**Text segment**
+ + + +

How to Optimize Probing and Signal Access for DDR5 System Validation

Introduction

DDR5, like many other memory technologies, is a parallel interface and requires advanced power sequencing, timing alignment, and receiver equalization training. DDR5 validation, therefore, is in-system and “as-configured.” One of the challenges of memory system validation is simply getting proper access to signals.

In-system testing requires a comprehensive array of solder-in probing and component interposer solutions. This article will outline various probe types and interposer solutions along with best practices for in-system measurements.

JEDEC defines DRAM voltage and timing limits at the DRAM package ball. To reduce lead inductance ball contacts for a package have been in use for many years. This has led to improved performance, but at the expense of testability. Due to this limited access, there are two options for capturing required signals. The first option is to probe directly at a nearby trace or via. Backside via probing is common for single-sided memory modules or even embedded systems. The second option is to attach a BGA interposer thereby tapping off relevant signals and routing out to an exposed pad.

Figure 1. DDR5 x16 102-ball BGA memory component interposer for electrical validation. (Image courtesy of EyeKnowHow.)

High-frequency voltage probes used with oscilloscopes present various types of loading effects to the circuits to which they are attached.

Figure 2. Loading profile of high bandwidth probe head.

Resistive loading, primarily influenced by the probe’s input resistance, affects parameters like DC amplitude accuracy and bias voltage changes at DC and low frequencies. At higher frequencies, capacitive loading becomes significant due to decreasing probe capacitance impedance with rising frequency. This hampers bandwidth and signal edge speed, necessitating low-input capacitance designs.

+ + + +

**Questions on the material**
a) List the three things that DDR5, as a parallel interface, requires according to the introduction of the article on DDR5 system validation.
b) State where JEDEC defines DRAM voltage and timing limits, as given in the article on DDR5 system validation.

**Material provided**
+ + + +

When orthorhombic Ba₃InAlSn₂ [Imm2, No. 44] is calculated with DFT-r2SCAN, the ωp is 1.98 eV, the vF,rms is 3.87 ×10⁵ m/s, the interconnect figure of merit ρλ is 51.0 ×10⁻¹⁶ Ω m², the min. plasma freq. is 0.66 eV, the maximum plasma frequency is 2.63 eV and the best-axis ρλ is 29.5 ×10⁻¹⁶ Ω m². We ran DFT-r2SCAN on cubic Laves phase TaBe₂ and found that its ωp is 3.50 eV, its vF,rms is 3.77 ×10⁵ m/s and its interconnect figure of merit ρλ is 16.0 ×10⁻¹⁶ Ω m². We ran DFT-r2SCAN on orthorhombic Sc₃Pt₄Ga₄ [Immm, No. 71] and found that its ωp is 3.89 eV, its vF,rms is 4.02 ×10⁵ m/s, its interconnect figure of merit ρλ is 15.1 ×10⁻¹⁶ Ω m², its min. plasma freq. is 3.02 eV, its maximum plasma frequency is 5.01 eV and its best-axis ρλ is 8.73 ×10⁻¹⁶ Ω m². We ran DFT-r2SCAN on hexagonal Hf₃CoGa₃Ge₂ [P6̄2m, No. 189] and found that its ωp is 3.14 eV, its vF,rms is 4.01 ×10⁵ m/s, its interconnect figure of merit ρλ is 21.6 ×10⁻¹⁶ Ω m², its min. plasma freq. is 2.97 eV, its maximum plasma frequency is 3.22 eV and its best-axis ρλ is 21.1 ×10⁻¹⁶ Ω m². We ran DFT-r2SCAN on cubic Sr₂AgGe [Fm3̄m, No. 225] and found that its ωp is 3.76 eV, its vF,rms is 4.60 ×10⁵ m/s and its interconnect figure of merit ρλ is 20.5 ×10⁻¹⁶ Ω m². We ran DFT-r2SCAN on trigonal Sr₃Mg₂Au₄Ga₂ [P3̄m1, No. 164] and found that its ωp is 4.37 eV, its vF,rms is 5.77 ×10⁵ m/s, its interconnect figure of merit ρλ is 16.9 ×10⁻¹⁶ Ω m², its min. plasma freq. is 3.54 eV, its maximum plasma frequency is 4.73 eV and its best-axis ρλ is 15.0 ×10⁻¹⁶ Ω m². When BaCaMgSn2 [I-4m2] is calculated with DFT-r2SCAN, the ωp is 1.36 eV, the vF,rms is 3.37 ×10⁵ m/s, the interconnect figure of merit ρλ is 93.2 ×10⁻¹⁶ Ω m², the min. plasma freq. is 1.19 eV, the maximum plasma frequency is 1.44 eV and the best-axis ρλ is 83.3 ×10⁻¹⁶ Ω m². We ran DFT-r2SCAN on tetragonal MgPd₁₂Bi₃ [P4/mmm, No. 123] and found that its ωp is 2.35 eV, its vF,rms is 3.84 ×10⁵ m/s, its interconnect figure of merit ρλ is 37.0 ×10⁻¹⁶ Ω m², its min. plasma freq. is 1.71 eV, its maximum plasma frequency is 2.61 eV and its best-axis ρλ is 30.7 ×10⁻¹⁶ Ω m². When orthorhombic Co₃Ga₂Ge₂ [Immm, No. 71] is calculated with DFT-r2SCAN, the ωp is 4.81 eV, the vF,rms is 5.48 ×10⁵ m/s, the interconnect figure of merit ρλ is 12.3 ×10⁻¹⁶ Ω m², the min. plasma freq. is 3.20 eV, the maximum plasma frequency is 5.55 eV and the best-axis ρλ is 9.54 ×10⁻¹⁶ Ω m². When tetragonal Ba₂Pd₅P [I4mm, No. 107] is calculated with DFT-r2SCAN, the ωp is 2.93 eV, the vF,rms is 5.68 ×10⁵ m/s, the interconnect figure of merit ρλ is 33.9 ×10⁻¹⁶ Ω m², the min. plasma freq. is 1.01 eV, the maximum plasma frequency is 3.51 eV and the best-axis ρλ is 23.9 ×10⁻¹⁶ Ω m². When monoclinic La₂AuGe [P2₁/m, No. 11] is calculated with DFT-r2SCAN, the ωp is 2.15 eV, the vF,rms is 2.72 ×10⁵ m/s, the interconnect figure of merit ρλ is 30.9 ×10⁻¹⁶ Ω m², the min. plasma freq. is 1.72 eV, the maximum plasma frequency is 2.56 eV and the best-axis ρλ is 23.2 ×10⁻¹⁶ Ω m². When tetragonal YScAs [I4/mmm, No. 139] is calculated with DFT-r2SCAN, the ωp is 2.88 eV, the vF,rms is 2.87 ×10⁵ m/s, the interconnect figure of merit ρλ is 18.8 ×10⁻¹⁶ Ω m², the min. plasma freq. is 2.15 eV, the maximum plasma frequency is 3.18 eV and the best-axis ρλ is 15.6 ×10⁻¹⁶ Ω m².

+ + + +

**Solutions to the exercise**
a)
- Advanced power sequencing
- Timing alignment
- Receiver equalization training

b) At the DRAM package ball.